The data below needs to be returned exactly, line for line.

== Data below ==
....

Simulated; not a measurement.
{"formula": "Sr3Cu2Cd2Sb4", "space_group": "P-3m1", "property": "Bader charges", "method": {"name": "r²SCAN+rVV10, with Bader's analysis of the density", "program": "our DFT code", "known_error": "In our tests on over 100 crystals, our DFT code's and VASP's mean charges of an element differed by 0.01 e in the median, and by about 0.3 e at most, in perchlorates, where our DFT code's match a calculation with all the electrons."}, "notes": ["Sites are numbered by element in the order of the structure's list, and are given only where an element's atoms differ by 0.05 e or more.", "A Bader charge is not an oxidation state: in a salt it's usually smaller, and in an alloy it also counts how the atoms share the space.", "Our own script averages the atoms' charges, and gives any maximum of the density on a bond between two like atoms of a non-metal or metalloid to those atoms.", "The values leave out spin–orbit coupling.", "The remaining notes are on the crystal's structure and ground state.", "With spin–orbit coupling a gap in r²SCAN+rVV10 is usually too narrow, so it needn't be nearer the real one than the gap without."], "caution": "The crystal's structure or ground state is in some doubt; see the notes after the results.", "values": {"mean_charges_e": {"Sr": 1.42, "Cu": -0.23, "Cd": 0.34, "Sb": -1.12}, "charges_of_unlike_sites_e": {"Sb1": -1.04, "Sb2": -1.2}, "mean_basin_volumes_Å3": {"Sr": 20.0, "Cu": 20.4, "Cd": 23.3, "Sb": 39.0}}, "structure": {"cell": {"a": 4.589, "c": 16.632}, "sites": [["Sr", "1a", 0, 0, 0], ["Sr", "2c", 0, 0, 0.2605], ["Cu", "2d", "1/3", "2/3", 0.1317], ["Cd", "2d", "1/3", "2/3", 0.5598], ["Sb", "2d", "1/3", "2/3", 0.3804], ["Sb", "2d", "1/3", "2/3", 0.8698]], "relaxed_in": "r²SCAN+rVV10", "starting_structure": "a calculated one from the Alexandria database"}, "ground_state": {"method": "r²SCAN+rVV10", "program": "our DFT code", "energy_above_hull_meV_per_atom": 12, "magnetic_order": "none"}, "notes_on_the_results": {"notes": ["The remaining notes are on the crystal's structure and ground state.", "In r²SCAN+rVV10, a gap as narrow as this crystal's is often half the real one, or less."]}, "run_times": {"this_property": ["Our DFT code, r²SCAN+rVV10 single point with Bader charges (11 atoms, 192 k-points): 36 s on 4 vCPUs (Intel Xeon)."]}}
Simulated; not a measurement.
{"formula": "C14H38N4NiO10", "space_group": "P-1", "property": "band gap", "method": {"name": "HSE06, without phonons or spin–orbit coupling", "program": "dft", "known_error": "In our tests on 44 magnetic insulators of 3d metals, HSE06 missed the measured gap, mostly an edge of absorption, by 0.7 eV on average, and was usually too wide."}, "notes": ["The least direct gap is taken within one spin.", "Excitations within a partly filled d shell can absorb light far below this gap.", "Coordinates of k are in the reciprocal axes of the conventional cell.", "The remaining notes are on the crystal's structure and ground state.", "r²SCAN+rVV10 can choose the wrong magnetic order, or give one to a crystal that really has none."], "caution": "The crystal's structure or ground state is in some doubt; see the notes after the results.", "values": {"band_gap_eV": 2.81, "gap_type": "between opposite spins", "valence_top_at": "zone-boundary point k = (0.5, 0, 0.5)", "conduction_bottom_at": "zone-boundary point k = (0, 0.5, 0.5)", "least_direct_gap_eV": 2.83, "least_direct_gap_at": "zone-boundary point k = (0, 0, 0.5)"}, "structure": {"cell": {"a": 6.904, "b": 8.768, "c": 9.155, "alpha": 73.03, "beta": 79.16, "gamma": 83.8}, "sites": [["N", "2i", 0.0163, 0.0218, 0.2163], ["N", "2i", 0.0965, 0.7625, 0.0512], ["H", "2i", 0.0399, 0.0948, 0.544], ["H", "2i", 0.0665, 0.7866, 0.6792], ["H", "2i", 0.0317, 0.6395, 0.4442], ["H", "2i", 0.1011, 0.3239, 0.048], ["H", "2i", 0.0927, 0.5403, 0.2228], ["H", "2i", 0.1356, 0.3458, 0.7835], ["H", "2i", 0.1436, 0.5917, 0.9212], ["H", "2i", 0.161, 0.0332, 0.2209], ["H", "2i", 0.2076, 0.1272, 0.6529], ["H", "2i", 0.224, 0.7467, 0.3162], ["H", "2i", 0.2469, 0.7642, 0.0406], ["H", "2i", 0.2545, 0.8532, 0.7474], ["H", "2i", 0.3608, 0.1427, 0.9522], ["H", "2i", 0.4409, 0.9129, 0.3928], ["H", "2i", 0.4294, 0.0974, 0.3531], ["H", "2i", 0.4561, 0.3192, 0.0807], ["H", "2i", 0.4003, 0.0217, 0.851], ["H", "2i", 0.4591, 0.3763, 0.6577], ["H", "2i", 0.4848, 0.4001, 0.9028], ["Ni", "1a", 0, 0, 0], ["C", "2i", 0.0236, 0.6618, 0.2071], ["C", "2i", 0.0515, 0.1161, 0.6544], ["C", "2i", 0.0551, 0.7021, 0.9269], ["C", "2i", 0.0656, 0.7296, 0.3328], ["C", "2i", 0.0981, 0.8289, 0.7736], ["C", "2i", 0.4814, 0.376, 0.3596], ["C", "2i", 0.4907, 0.4918, 0.5756], ["O", "2i", 0.3013, 0.0581, 0.9274], ["O", "2i", 0.4165, 0.0087, 0.3098], ["O", "2i", 0.467, 0.2953, 0.9809], ["O", "2i", 0.4704, 0.2355, 0.4462], ["O", "2i", 0.4674, 0.4163, 0.2172]], "relaxed_in": "r²SCAN+rVV10", "starting_structure": "a measured one from the Crystallography Open Database"}, "ground_state": {"method": "r²SCAN+rVV10", "program": "dft", "energy_above_hull_meV_per_atom": 85, "band_gap_eV": 1.25, "magnetic_order": "ferromagnetic", "kind_of_order_is_decided_in_this_method": false}, "notes_on_the_results": {"notes": ["The valence top is in the majority spin, and the conduction bottom in the other.", "The remaining notes are on the crystal's structure and ground state.", "The magnetic order is undecided, since the lowest states are too close to rank with confidence."]}, "run_times": {"this_property": ["HSE06 single point with band energies (67 atoms, 18 k-points, bands at 7 k-points, spin-polarised): 44 s on 32 vCPUs (AMD EPYC)."]}}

....

== Reply ==
Simulated; not a measurement.
{"formula": "Sr3Cu2Cd2Sb4", "space_group": "P-3m1", "property": "Bader charges", "method": {"name": "r²SCAN+rVV10, with Bader's analysis of the density", "program": "our DFT code", "known_error": "In our tests on over 100 crystals, our DFT code's and VASP's mean charges of an element differed by 0.01 e in the median, and by about 0.3 e at most, in perchlorates, where our DFT code's match a calculation with all the electrons."}, "notes": ["Sites are numbered by element in the order of the structure's list, and are given only where an element's atoms differ by 0.05 e or more.", "A Bader charge is not an oxidation state: in a salt it's usually smaller, and in an alloy it also counts how the atoms share the space.", "Our own script averages the atoms' charges, and gives any maximum of the density on a bond between two like atoms of a non-metal or metalloid to those atoms.", "The values leave out spin–orbit coupling.", "The remaining notes are on the crystal's structure and ground state.", "With spin–orbit coupling a gap in r²SCAN+rVV10 is usually too narrow, so it needn't be nearer the real one than the gap without."], "caution": "The crystal's structure or ground state is in some doubt; see the notes after the results.", "values": {"mean_charges_e": {"Sr": 1.42, "Cu": -0.23, "Cd": 0.34, "Sb": -1.12}, "charges_of_unlike_sites_e": {"Sb1": -1.04, "Sb2": -1.2}, "mean_basin_volumes_Å3": {"Sr": 20.0, "Cu": 20.4, "Cd": 23.3, "Sb": 39.0}}, "structure": {"cell": {"a": 4.589, "c": 16.632}, "sites": [["Sr", "1a", 0, 0, 0], ["Sr", "2c", 0, 0, 0.2605], ["Cu", "2d", "1/3", "2/3", 0.1317], ["Cd", "2d", "1/3", "2/3", 0.5598], ["Sb", "2d", "1/3", "2/3", 0.3804], ["Sb", "2d", "1/3", "2/3", 0.8698]], "relaxed_in": "r²SCAN+rVV10", "starting_structure": "a calculated one from the Alexandria database"}, "ground_state": {"method": "r²SCAN+rVV10", "program": "our DFT code", "energy_above_hull_meV_per_atom": 12, "magnetic_order": "none"}, "notes_on_the_results": {"notes": ["The remaining notes are on the crystal's structure and ground state.", "In r²SCAN+rVV10, a gap as narrow as this crystal's is often half the real one, or less."]}, "run_times": {"this_property": ["Our DFT code, r²SCAN+rVV10 single point with Bader charges (11 atoms, 192 k-points): 36 s on 4 vCPUs (Intel Xeon)."]}}
Simulated; not a measurement.
{"formula": "C14H38N4NiO10", "space_group": "P-1", "property": "band gap", "method": {"name": "HSE06, without phonons or spin–orbit coupling", "program": "dft", "known_error": "In our tests on 44 magnetic insulators of 3d metals, HSE06 missed the measured gap, mostly an edge of absorption, by 0.7 eV on average, and was usually too wide."}, "notes": ["The least direct gap is taken within one spin.", "Excitations within a partly filled d shell can absorb light far below this gap.", "Coordinates of k are in the reciprocal axes of the conventional cell.", "The remaining notes are on the crystal's structure and ground state.", "r²SCAN+rVV10 can choose the wrong magnetic order, or give one to a crystal that really has none."], "caution": "The crystal's structure or ground state is in some doubt; see the notes after the results.", "values": {"band_gap_eV": 2.81, "gap_type": "between opposite spins", "valence_top_at": "zone-boundary point k = (0.5, 0, 0.5)", "conduction_bottom_at": "zone-boundary point k = (0, 0.5, 0.5)", "least_direct_gap_eV": 2.83, "least_direct_gap_at": "zone-boundary point k = (0, 0, 0.5)"}, "structure": {"cell": {"a": 6.904, "b": 8.768, "c": 9.155, "alpha": 73.03, "beta": 79.16, "gamma": 83.8}, "sites": [["N", "2i", 0.0163, 0.0218, 0.2163], ["N", "2i", 0.0965, 0.7625, 0.0512], ["H", "2i", 0.0399, 0.0948, 0.544], ["H", "2i", 0.0665, 0.7866, 0.6792], ["H", "2i", 0.0317, 0.6395, 0.4442], ["H", "2i", 0.1011, 0.3239, 0.048], ["H", "2i", 0.0927, 0.5403, 0.2228], ["H", "2i", 0.1356, 0.3458, 0.7835], ["H", "2i", 0.1436, 0.5917, 0.9212], ["H", "2i", 0.161, 0.0332, 0.2209], ["H", "2i", 0.2076, 0.1272, 0.6529], ["H", "2i", 0.224, 0.7467, 0.3162], ["H", "2i", 0.2469, 0.7642, 0.0406], ["H", "2i", 0.2545, 0.8532, 0.7474], ["H", "2i", 0.3608, 0.1427, 0.9522], ["H", "2i", 0.4409, 0.9129, 0.3928], ["H", "2i", 0.4294, 0.0974, 0.3531], ["H", "2i", 0.4561, 0.3192, 0.0807], ["H", "2i", 0.4003, 0.0217, 0.851], ["H", "2i", 0.4591, 0.3763, 0.6577], ["H", "2i", 0.4848, 0.4001, 0.9028], ["Ni", "1a", 0, 0, 0], ["C", "2i", 0.0236, 0.6618, 0.2071], ["C", "2i", 0.0515, 0.1161, 0.6544], ["C", "2i", 0.0551, 0.7021, 0.9269], ["C", "2i", 0.0656, 0.7296, 0.3328], ["C", "2i", 0.0981, 0.8289, 0.7736], ["C", "2i", 0.4814, 0.376, 0.3596], ["C", "2i", 0.4907, 0.4918, 0.5756], ["O", "2i", 0.3013, 0.0581, 0.9274], ["O", "2i", 0.4165, 0.0087, 0.3098], ["O", "2i", 0.467, 0.2953, 0.9809], ["O", "2i", 0.4704, 0.2355, 0.4462], ["O", "2i", 0.4674, 0.4163, 0.2172]], "relaxed_in": "r²SCAN+rVV10", "starting_structure": "a measured one from the Crystallography Open Database"}, "ground_state": {"method": "r²SCAN+rVV10", "program": "dft", "energy_above_hull_meV_per_atom": 85, "band_gap_eV": 1.25, "magnetic_order": "ferromagnetic", "kind_of_order_is_decided_in_this_method": false}, "notes_on_the_results": {"notes": ["The valence top is in the majority spin, and the conduction bottom in the other.", "The remaining notes are on the crystal's structure and ground state.", "The magnetic order is undecided, since the lowest states are too close to rank with confidence."]}, "run_times": {"this_property": ["HSE06 single point with band energies (67 atoms, 18 k-points, bands at 7 k-points, spin-polarised): 44 s on 32 vCPUs (AMD EPYC)."]}}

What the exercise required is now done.